WHY IS “FOR-PROFIT” SUCH A BAD WORD IN EDUCATION?

            Call me crazy, but I thought making a profit was one of the most important things that a good business needed to do. Just because you run a business doesn’t mean that you’re entitled to make a profit. You’ve actually got to earn it. Making a profit is how you stay in business and keep your employees and their families fed and it’s how the marketplace ultimately tells you that you’re doing the right things. Customers pay you a profit because you provide a product or a service of real value to them that’s worth paying for. Or at least that’s the way the world should work. And, maybe most importantly, focusing on profitability helps to make sure that you keep your business and your offerings truly competitive.

            Of course, if you’re the government with a captive audience and the ability to print your own currency, you don’t really care how many employees you have. The economy’s always great in Virginia, Maryland and the suburbs of Washington, D.C.

            And, if you’re a well-regarded and selective non-profit college, you’ll always be turning a certain crowd of wanna-bes away; your tuition prices can soar every year; and your facilities and non-teaching faculty (and salaries) can grow to the sky.  After all, you’re really living off your endowment and the stock market and not the real market where the relationship between price and value actually matters.

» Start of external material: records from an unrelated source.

Calculations on the reaction N-H* + Hf(MeCp)2Me2 → N-Hf(MeCp)2Me* + CH4 (Hf(MeCp)2Me2 = dimethylbis(methylcyclopentadienyl)hafnium) on amorphous Si3N4 with 4.3 NH2 and 4.3 NH per nm² (2.33 nm² cell, gas at 10 Pa) with transition-state theory on ωB97M-V//r²SCAN+rVV10 (remark: r2SCAN+rVV10 missed its lab check on sticking probabilities; its edge-sharing tetrahedra may be unusually reactive; one patch of a glass that a learned potential made; the slab has a lower form) yield an Arrhenius activation energy of the reaction from the adsorbed state at 250 °C of 1.11 eV, a log10(k/s⁻¹) from the adsorbed state at 250 °C of 0.0, a log10(k_−1/s⁻¹) for the reverse step at 250 °C of -13.7 and a base-10 logarithm of the reactive sticking coefficient, 250 °C of -9.5.
With transition-state theory on r²SCAN+rVV10, we obtain for the reaction [C2H3O2]* + WCl5 → Cl* + [C2H3O2]WCl4 at a full inhibitor layer of acetic acid (bound by AcOH + OH* → C2H3O2* + H2O; 3.4 per nm²) on amorphous SiO<sub>2</sub> film surface with an areal OH density of 4.1/nm² (1.45 nm² cell, gas at 10 Pa) (remark: not checked against measurements; an unconfirmed saddle; one patch of a glass that a learned potential made; the slab has a lower form; with estimated vibrations) an Arrhenius activation energy of the reaction from the adsorbed state at 400 °C of 1.82 eV, a log10 of the forward prefactor in s⁻¹ at 400 °C, with the adsorbed state as the initial state of 13.2, a log10(k/s⁻¹) from the adsorbed state at 400 °C of -0.4, a log10(k_−1/s⁻¹) for the reverse step at 400 °C of 1.5 and a base-10 logarithm of the reactive sticking coefficient, 400 °C of -8.5.
Calculations on the reaction CHO2* + H2 → HCOOH + H* at a full inhibitor layer of HCOOH (bound by HCOOH + OH* → CHO2* + H2O; 4.5 per nm²) on amorphous Al<sub>2</sub>O<sub>3</sub> film surface with an areal OH density of 7.2/nm² (1.11 nm² cell, gas at 10 Pa) with transition-state theory on HSE06-D3(BJ)//r²SCAN+rVV10 (remark: r2SCAN+rVV10 missed its lab check on layers' densities and losses; one patch of a glass that a learned potential made; the slab has a lower form) yield an Arrhenius activation energy of the reaction from the adsorbed state at 250 °C of 1.41 eV, a log10(k/s⁻¹) from the adsorbed state at 250 °C of -2.6, a log10(k_−1/s⁻¹) for the reverse step at 250 °C of 10.6, an Arrhenius activation energy for desorption of the gaseous product at 250 °C of 0.91 eV, a log10 k<sub>des</sub> (k<sub>des</sub> in s⁻¹) for the gaseous product at 250 °C of 8.3 and a base-10 logarithm of the reactive sticking coefficient, 250 °C of -17.8.
With transition-state theory on HSE06-D3(BJ)//r²SCAN+rVV10, we obtain for the reaction O-H* + HfI4 → O-HfI3* + HI at a full inhibitor layer of butanethiol (bound by BuSH + OH* → C4H9S* + H2O; 3.3 per nm²), less one molecule per cell, on amorphous HfO2 with 6.7 OH per nm² (1.19 nm² cell, gas at 10 Pa) (remark: not checked against measurements; an unconfirmed saddle; one patch of a glass that a learned potential made; with estimated vibrations) an Arrhenius activation energy of the reaction from the adsorbed state at 250 °C of 0.87 eV, a log10(k/s⁻¹) from the adsorbed state at 250 °C of 4.7, a log10(k_−1/s⁻¹) for the reverse step at 250 °C of 11.2 and a base-10 logarithm of the reactive sticking coefficient, 250 °C of 0.0.
With transition-state theory on optB88-vdW//r²SCAN+rVV10, we obtain for the reaction Mo(NtBu)2(NMe2)2 → C12H29MoN4* + H* (by C-H scission; Mo(NtBu)2(NMe2)2 = bis(tert-butylimido)bis(dimethylamido)molybdenum) on pristine Ru(0001) (1.57 nm² cell, gas at 10 Pa) (remark: r2SCAN+rVV10 missed its lab check on sticking probabilities; with estimated vibrations) an Arrhenius activation energy of the reaction from the adsorbed state at 250 °C of 0.36 eV, a log10(k/s⁻¹) from the adsorbed state at 250 °C of 10.5, a log10(k_−1/s⁻¹) for the reverse step at 250 °C of 4.3 and a base-10 logarithm of the reactive sticking coefficient, 250 °C of 0.0.
Calculations on the reaction CHO2* + H2 → HCOOH + H* at a full inhibitor layer of HCOOH (bound by HCOOH → CHO2* + ½ H2; 6.7 per nm²) on pristine Cu(111) (1.48 nm² cell, gas at 10 Pa) with transition-state theory on rev-vdW-DF2//r²SCAN+rVV10 (remark: r2SCAN+rVV10 missed its lab check on layers' densities and losses) yield an Arrhenius activation energy of the reaction from the adsorbed state at 250 °C of 0.51 eV, a log10(k/s⁻¹) from the adsorbed state at 250 °C of 6.7, a log10(k_−1/s⁻¹) for the reverse step at 250 °C of 4.7, an Arrhenius activation energy for desorption of the gaseous product at 250 °C of 0.81 eV, a log10 k<sub>des</sub> (k<sub>des</sub> in s⁻¹) for the gaseous product at 250 °C of 9.3 and a base-10 logarithm of the reactive sticking coefficient, 250 °C of -6.6.
Calculations on the reaction Mo(NtBu)2(NMe2)2 → Mo(NtBu)2(NMe2)* + NMe2* (Mo(NtBu)2(NMe2)2 = bis(tert-butylimido)bis(dimethylamido)molybdenum) at a full inhibitor layer of aniline (bound by aniline → C6H6N* + ½ H2; 4.5 per nm²) on bare TiN(100) (1.78 nm² cell, gas at 10 Pa) with transition-state theory on rev-vdW-DF2//r²SCAN+rVV10 (remark: not checked against measurements; from a constrained structure, not a true saddle; its electronic state is in doubt; with estimated vibrations) yield an Arrhenius activation energy of the reaction from the adsorbed state at 250 °C of 5.70 eV and a log10(k/s⁻¹) from the adsorbed state at 250 °C of -46.4.
With transition-state theory on r²SCAN+rVV10, we obtain for the reaction Zr(NMe2)4 → C8H23N4Zr* + H* (by C-H scission; Zr(NMe2)4 = tetrakis(dimethylamido)zirconium) at a full inhibitor layer of (dimethylamino)trimethylsilane (bound by SiMe3(NMe2) → SiC5H14N* + ½ H2; 2.0 per nm²) on pristine W(110) (1.48 nm² cell, gas at 10 Pa) (remark: not checked against measurements; an unconfirmed saddle; the inhibitors move aside, over an unknown barrier; with estimated vibrations) an Arrhenius activation energy of the reaction from the adsorbed state at 250 °C of 0.63 eV, a log10 of the forward prefactor in s⁻¹ at 250 °C, with the adsorbed state as the initial state of 8.0, a log10(k/s⁻¹) from the adsorbed state at 250 °C of 1.9 and a base-10 logarithm of the reactive sticking coefficient, 250 °C of -11.7.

Simulation summary

Ca4IrZn (C2/c), (001) surface, 5.5 Å film by HSE06 -> DOS within ~0.2 eV of EF 0.547 states/eV per atom
rhombohedral KSmS2 (#166) by PBEsol -> DOS within ~0.2 eV of EF 2.171 states/eV per atom, Fermi velocity averaged over the Fermi surface 0.506 10⁵ m/s, spin polarisation near the Fermi level 100 %, largest local magnetic moment (spin contribution) 5.229 μB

Simulation summary

Formula	Symmetry	System	Theory	Remark	Result
Sc2GeTe4	I-4m2	(100) surface, 5.8 Å film	r2SCAN	-	VBM depth below vacuum 5.08 eV
monoclinic Sr4Si3GeF4	Pm	-	HSE06	-	calculated band gap E_g 0.93 eV
orthorhombic Rb2AgNbS4 (rubidium silver niobium sulfide)	Fddd	(010) slab, 13.5-Å-thick slab	HISS+SOC	-	calculated band gap E_g 3.02 eV
(10-10)-oriented C14 ZrV2 surface	-	13.4-Å-thick slab	BEEF-vdW	-	DOS within ~0.2 eV of E_F 1.594 states/eV per atom
face-centered cubic Pd	-	W_Pd center, 1 out of 27	HSE06	-	DOS within ~0.4 eV of E_F 1.046 states/eV per atom
(100)-oriented tetragonal Sr5Se4Te surface	I4/m	14.9-Å-thick slab	HSE06	-	surface formation energy 0.50 J m⁻²
rhombohedral Ag2Cu5 intermetallic	R-3m	(11-20) slab, 4.0-Å-thick slab	r2SCAN	doubtful	DOS within ~0.2 eV of E_F 0.257 states/eV per atom
tetragonal Rh2PdSi2 (rhodium palladium silicide)	P4/mbm	-	r2SCAN+D3(BJ)-ATM	doubtful: it includes the strain energy of another functional's geometry	E_f -0.77 eV per atom
A15 Nb3Si	Pm-3n	Sn substituting for Nb, 1 in 24	r2SCAN	-	energy of substitution 0.57 eV
monoclinic Pb2Sn4ZnHgSe8	C2/m	-	r2SCAN	-	theoretical density 7.051 g/cc; nearest-neighbor distance averaged over all atoms 2.914 Å; unit-cell edge length a 14.53 Å; cell length b 8.438 Å; length of lattice vector c 8.365 Å; cell angle beta (conventional cell) 124.9 degrees
Cs2Al2P2S	C2/m	(110) surface, 11.2 Å film	HSE06	-	nearest-neighbor distance averaged over all atoms 2.612 Å; film thickness t from the outermost nuclear positions 11.14 Å; smallest interatomic separation 2.229 Å
orthorhombic KNa2P (potassium sodium phosphide)	Pmmn	-	HSE06	-	volume per atom 28.1 A^3/atom
RbYTl2I6	R3	-	HSE06	-	volume per atom 49.9 A^3/atom
monoclinic YZr5N6 (yttrium zirconium nitride)	C2/m	(010) slab, 14.6-Å-thick slab	r2SCAN+SOC	-	E_vac − E_F 2.59 eV
trigonal Ba8S7O	P-3m1	-	SevenNet-l3i5 (machine-learned potential)	-	shear sound speed (polycrystalline) 2.009 km/s; Θ_D (elastic) 211.3 K
IrCoAl2 intermetallic	-	slab model of the (110) surface, approximately 10 Å thick, with Cu on the outermost Al sites	PBEsol	-	magnetization M 0.11 μB/atom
Simulation summary

We ran r²SCAN+rVV10 + transition-state theory with a kT/h prefactor on a Si dangling bond (backed by three O) near the interface of SiO2 on Si(001) (model 2) (2.6 Å into the amorphous SiO2 from interface 1, total charge 0, reaction: Si• + H2 → Si-H + H) (remark: one path at one site in one model; the reactants have a lower arrangement; the same calculation in HSE06 missed its lab check) and found that its log10 of the zero-point-corrected forward rate per second (at 125 °C) is 9.4 and its log10 of the zero-point-corrected forward rate per second (at 400 °C) is 11.1. When interstitial H in a non-crystalline In-Ga-Zn mixed oxide (In:Ga:Zn = 2:2:1 by moles of metal) (E$_F$ at CBM, ½H$_2$ as reference state, 168-atom structure no. 3) is calculated with HISS (remark: a learned potential made the glass; not checked against measurements), the formation energy at the most stable site (charge +1) is -0.65 eV and the formation energy at the most stable site (charge -1, counting only the hydride at -1) is 0.42 eV. We ran r²SCAN+rVV10//rev-vdW-DF2 on N/Ti-terminated TiN(100) with adsorbed TiI₃ (remark: the same calculation in rev-vdW-DF2 missed its lab check) and found that its adsorption energy (negative if bound) is -3.85 eV and its formation energy (against Ti(s), HI(g) and H2(g)) is -6.68 eV. When a substitutional nitrogen impurity (N_O) in amorphous InGaZnO$_4$ prepared by melt quenching at 3 K/ps (charge -1, as a nitride ion, with N bonded to Ga at 1.87 Å, Zn at 1.94 Å, In at 2.07 Å, In at 2.15 Å) is calculated with DFT (r2SCAN) (remark: a learned potential made the glass), the highest harmonic wavenumber of the defect's atoms, with the host held is 689 cm-1 and the Bader charge of that N is -1.55 e. We ran HSE06 on r²SCAN geometries on a Zn atom (bonded to 4 O; 3.57 Å from the defect) at interstitial H (charge -1; as H on metal; nearest metals Zn at 1.5 Å, In at 2.0 Å, In at 3.3 Å, Zn at 3.6 Å and In at 3.7 Å) in amorphous InGaZnO_x (In/Ga/Zn molar ratio 1/1/2) (remark: such values missed their lab check; a learned potential made the glass; usually not the lowest form at this charge; includes a lasting rearrangement of the glass) and found that its quadrupole coupling C_Q of ⁶⁷Zn is -23.1 MHz. We ran a mean-field microkinetic model on optB88-vdW//rev-vdW-DF2 (worse than guessing on published processes) on thermal ABC-type ALD of RuAl (A = RuO$_4$, B = Al(CH$_3$)$_2$Cl, C = H$_2$) on Al-terminated RuAl(100) (doses: 10 Pa for 2 s then 100 Pa for 10 s then 100 Pa for 10 s, with 5 s purges) (remark: this model missed its lab check; saturation is unsure, as dense layers rebuild the surface; no growth of RuAl, with solid Al2O3 favoured; that may be false, as this functional puts deposition too far uphill) and found that its net Al growth per cycle (200 °C) is 0.00 atoms/nm², its net Ru growth per cycle (200 °C) is 0.00 atoms/nm², its net Al growth per cycle (400 °C) is 0.00 atoms/nm² and its net Ru growth per cycle (400 °C) is 0.00 atoms/nm². When vacancies created by randomly removing Al atoms in tetragonal AlTi (P4/mmm) (concentration 24% on the aluminum sublattice, 11.8 per 100 sites overall) is calculated with DFT (PBEsol) (remark: the lattice partly rebuilt itself on relaxing; a cell changed shape, which a film might not allow), the typical distance from Al to the nearest Al is 2.69 Å, the typical distance from Al to the nearest Ti is 2.68 Å and the typical distance from Ti to the nearest Ti is 2.70 Å. When TiCl$_4$ adsorbed on GaN(0001) with OH on 3/4 of the top Ga atoms and H$_2$O on the remaining 1/4 (undissociated, 0.95 molecules/nm²) is calculated with ωB97M-V//r²SCAN+rVV10 (remark: not checked against measurements; partly dissociated, with a bond stretched by over 18%; the slab has an unscreened polarization field; the surface is metastable, as it has a lower form; a bond of the surface opens), the adsorption energy (negative if bound) is -1.51 eV. We ran hybrid DFT (HSE06) on the Ti$_\text{Al}$ defect in w-AlN (charge state q = 0, spin S = 1/2) and found that its distance from Ti to N (the 3 nearest N) is 1.99 Å, its stretching force constant between Ti and N (the 3 nearest N) is 9.5 eV/Å², its distance from Ti to N (the 4th nearest N) is 2.04 Å and its stretching force constant between Ti and N (the 4th nearest N) is 7.4 eV/Å². When the Be$_\text{Si}$ defect in β-Si$_3$N$_4$ (charge state -2, free-carrier scattering neglected, defect concentration 1 × 10²⁰ cm⁻³, directionally averaged) is calculated with r²SCAN + T-matrix and Boltzmann transport (remark: this method missed its lab check on dopants that give free carriers; the defect's scattering is probably a little low; the change in the bonds probably reaches beyond the atoms calculated; this method makes the pure crystal's conductivity far too high; a defect's relative effect may be much too large), the reduction of the lattice thermal conductivity at 300 K is 22 %. We ran DFT-LDA on Pca2₁ ZrO$_2$ with Ca on 3.12% and Nb on 6.25% of the cation sites (at zero stress, single quasirandom Zr$_{29}$Nb$_2$CaO$_{64}$ supercell without domain walls, tensor axes: 1 long axis, 3 along P (P = 0 in fluorite)) (remark: not checked against measurements) and found that its piezoelectric constant e33 is -1.74 C/m², its piezoelectric constant e31 is -1.30 C/m², its piezoelectric constant e32 is -1.71 C/m², its piezoelectric constant e15 is -0.18 C/m² and its piezoelectric constant e24 is 0.82 C/m². We ran r²SCAN+rVV10 on MoO2Cl2 adsorbed on a full inhibitor layer of phenol (bound by phenol + OH* → C6H5O* + H2O; 3.6 per nm²) on amorphous Al$_2$O$_3$ surface with an OH density of 7.2 nm⁻² (surface cell area 1.11 nm²) (remark: one patch of a glass that a learned potential made; the slab has a lower form) and found that its shortest distance from the molecule's Mo to an inhibitor's C is 3.60 Å, its height of the precursor's Mo above the undisturbed layer's top heavy atom is -0.1 Å and its net Bader charge of the adsorbed molecule is -0.03 e. When interstitial Sc in diamond cubic Si (Fd-3m) (net spin 2 μB at charge +1 and 3 μB at charge 0) is calculated with DD-r²SCAN (remark: the spin is unsure; such values missed their lab check), the relaxation energy (charge +1, from the geometry of charge 0) is 0.06 eV, the Huang Rhys factor (charge +1, from the geometry of charge 0) is 2.1, the effective phonon energy (charge +1, along the +1/0 configuration coordinate) is 28 meV, the relaxation energy (charge 0, from the geometry of charge +1) is 0.05 eV, the Huang Rhys factor (charge 0, from the geometry of charge +1) is 1.9 and the effective phonon energy (charge 0, along the +1/0 configuration coordinate) is 27 meV. When the gas-phase reaction SiCl3(NHtBu) → SiCl3(NH2) + Me2C=CH2 is calculated with PBE0-D3(BJ), the magnitude of the transition state's imaginary frequency is 1240 cm-1, the C-H distance in the transition state (breaking bond) is 1.219 Å, the N-C distance in the transition state (breaking bond) is 2.398 Å and the N-H distance in the transition state (forming bond) is 1.598 Å. We ran r²SCAN-D4//ωB97X-D3(BJ) on gaseous Mo(iPrCp) (name: (isopropylcyclopentadienyl)molybdenum) and found that its vertical ionization energy is 6.01 eV. When (111) cleavage through a layer of interstitial H in cubic Al (Fm$\bar{3}$m) (H coverage 3.63 atoms nm⁻² or 1 per 4 primitive 1×1 cells, no net cell charge, cleavage through a 2.30 Å interlayer gap) is calculated with DFT (r2SCAN), the rigid separation energy (at a rigid opening of 0.25 Å) is 0.142 J/m², the rigid separation energy (at a rigid opening of 0.45 Å) is 0.356 J/m², the rigid separation energy (at a rigid opening of 0.65 Å) is 0.571 J/m², the rigid separation energy (at a rigid opening of 0.9 Å) is 0.798 J/m², the rigid separation energy (at a rigid opening of 1.4 Å) is 1.120 J/m² and the rigid separation energy (at a rigid opening of 2.2 Å) is 1.387 J/m². We ran transition-state theory on HSE06-D3(BJ)//r²SCAN+rVV10 on the etch step (*Si)SiF3 + HF(g) + H2O(g) → *SiH + H2O(g) + SiF4(g) (HF breaking the last Si-Si back bond, with H2O as the proton's relay; once the site has reacted with 2 HF) on Si$_{0.5}$Ge$_{0.5}$(100)-(2×1), with one H on each dimer atom (starting site geometry: one Si bound to F (1.58 Å), F (1.59 Å), F (1.59 Å) and Si (2.33 Å), cell area: 1.22 nm²) (remark: r2SCAN+rVV10 missed its lab check on barriers; one random arrangement of the alloy) and found that its log10 of the rate constant of crossing the barrier in s⁻¹ (from the adsorbed state, 25 °C) is -10.9, its log10 of the rate constant of crossing the barrier in s⁻¹ (from the adsorbed state, 250 °C) is -2.0 and its log10 of the rate constant of crossing the barrier in s⁻¹ (from the adsorbed state, 600 °C) is 2.7. We ran r²SCAN-D4//ωB97X-D3(BJ) on the product complex of the gas-phase protolysis Ni(CH2CHCH2)Cp + HCl → NiCpCl + CH3CHCH2 (in the singlet electronic state) (remark: not checked against measurements) and found that its enthalpy at 298 K relative to the separated reactants is -97.9 kJ/mol. When the reaction O-H* + GaEt3 → O-GaEt2* + C2H6 (first ligand exchange) on hydroxylated (0001) surface of wurtzite-type ZnO, bearing 5.6 bridging OH groups per square nanometre (1.08 nm² supercell) is calculated with r²SCAN+rVV10 (remark: this method missed its lab check on barriers; the polar slab has an unscreened field), the activation barrier (from an intermediate) is 0.99 eV, the transition-state energy (relative to the separated reactants) is -1.02 eV and the reverse barrier (from the adsorbed products) is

            But eventually every bubble bursts and even the newest and greatest “big lies” bust out. (Although “the check is in the mail” and “I gave on the Web” are still pretty workable.)  I think we’re finally over the fantasy that everyone in America should (or can afford to) own their own home. And, in the same way, it’s pretty clear now (as the rest of the world has known for decades) that not every high school graduate should (or needs to or can afford to) go to an expensive four-year college (even on the Government’s dime) in order to get a degree instead of getting prepared for a real job. There are plenty of alternative, faster, less expensive and more productive ways to prepare our graduates for today’s highly competitive global economy.

            Borrowing tens of thousands of dollars each year from Uncle Sam to finance an “education” with no real connection to or commitment to real employment is just an especially nasty way that we’ve let millions of well-intentioned kids (and their families) mortgage their futures and hitch their wagons (they can’t afford cars and don’t want them anyway) to a false dream of future success.

            But when you have a perfect storm of a continued crappy economy, collapsing employment opportunities for millions of people (especially new college grads) and a do-nothing Congress stuck in an election year, and then the economic bubble really bursts, the media and the politicians need to find someone else to blame.

            And, for the last couple of years, the easiest whipping boys and the folks in the dunk tank (even though they represent in the aggregate only a tiny fraction of overall college enrollments) have been the large, for-profit education companies. And while the election is right around the corner, I don’t see things getting much better for the sector any time soon.

            Of course, the fact that (presumably former) employees of these schools did a lot of dumb, deceptive and greedy things (on tape and video no less) hasn’t exactly helped their cause. Some of these guys are to quality education what the Olive Garden is to Italian cuisine.

            And, even though the big guys have fired many of their CEOs and are shrinking their businesses, dropping their tuitions, and “rebranding” themselves (talk about putting “lipstick on a pig”), they don’t really seem any more interested than the fat and happy non-profit colleges are in making the real substantive changes necessary to provide their students with the proper tools, training and technologies and then the pre-graduation job search support and networking assistance required for them to be successful when (and if) they graduate. These are time, resource and people intensive changes that don’t happen overnight and also don’t really scale that easily. And in the world of the giant, for-profit players, if something doesn’t scale, it doesn’t sell. Maybe that’s true for any business these days.

            But, for me, a more serious concern is that there are people doing for-profit education really right and our small, but growing college is a perfect example. We’re a for-profit, digital media arts college (Tribeca Flashpoint Academy in Chicago) where – in an intense, hands-on, cross-disciplinary two-year program built to industry standards – we’re training hundreds of passionate and talented creative kids to get ready for real jobs in the rapidly expanding digital economy. And, frankly, we don’t think our work ends until their jobs begin.

             I’m just tired of all of the “for-profits” getting painted with the same bullshit brush as the big guys who definitely deserve some of the abuse they’re getting. I don’t want to see the baby (and the right-time, right-place idea of high-end, high-tech vocational training) tossed out with the bums and the bathwater. And it also wouldn’t hurt if parents across the country started asking for answers from ALL colleges – if we’re going to hold for-profit colleges accountable for real education value and real employment prospects – then we should be demanding the exact same standards and results from the 90% of the college marketplace represented by the non-profit schools who are basically doing an equally horrible job of equipping our graduates with the skills, work ethic and training they need today to succeed tomorrow and in the future.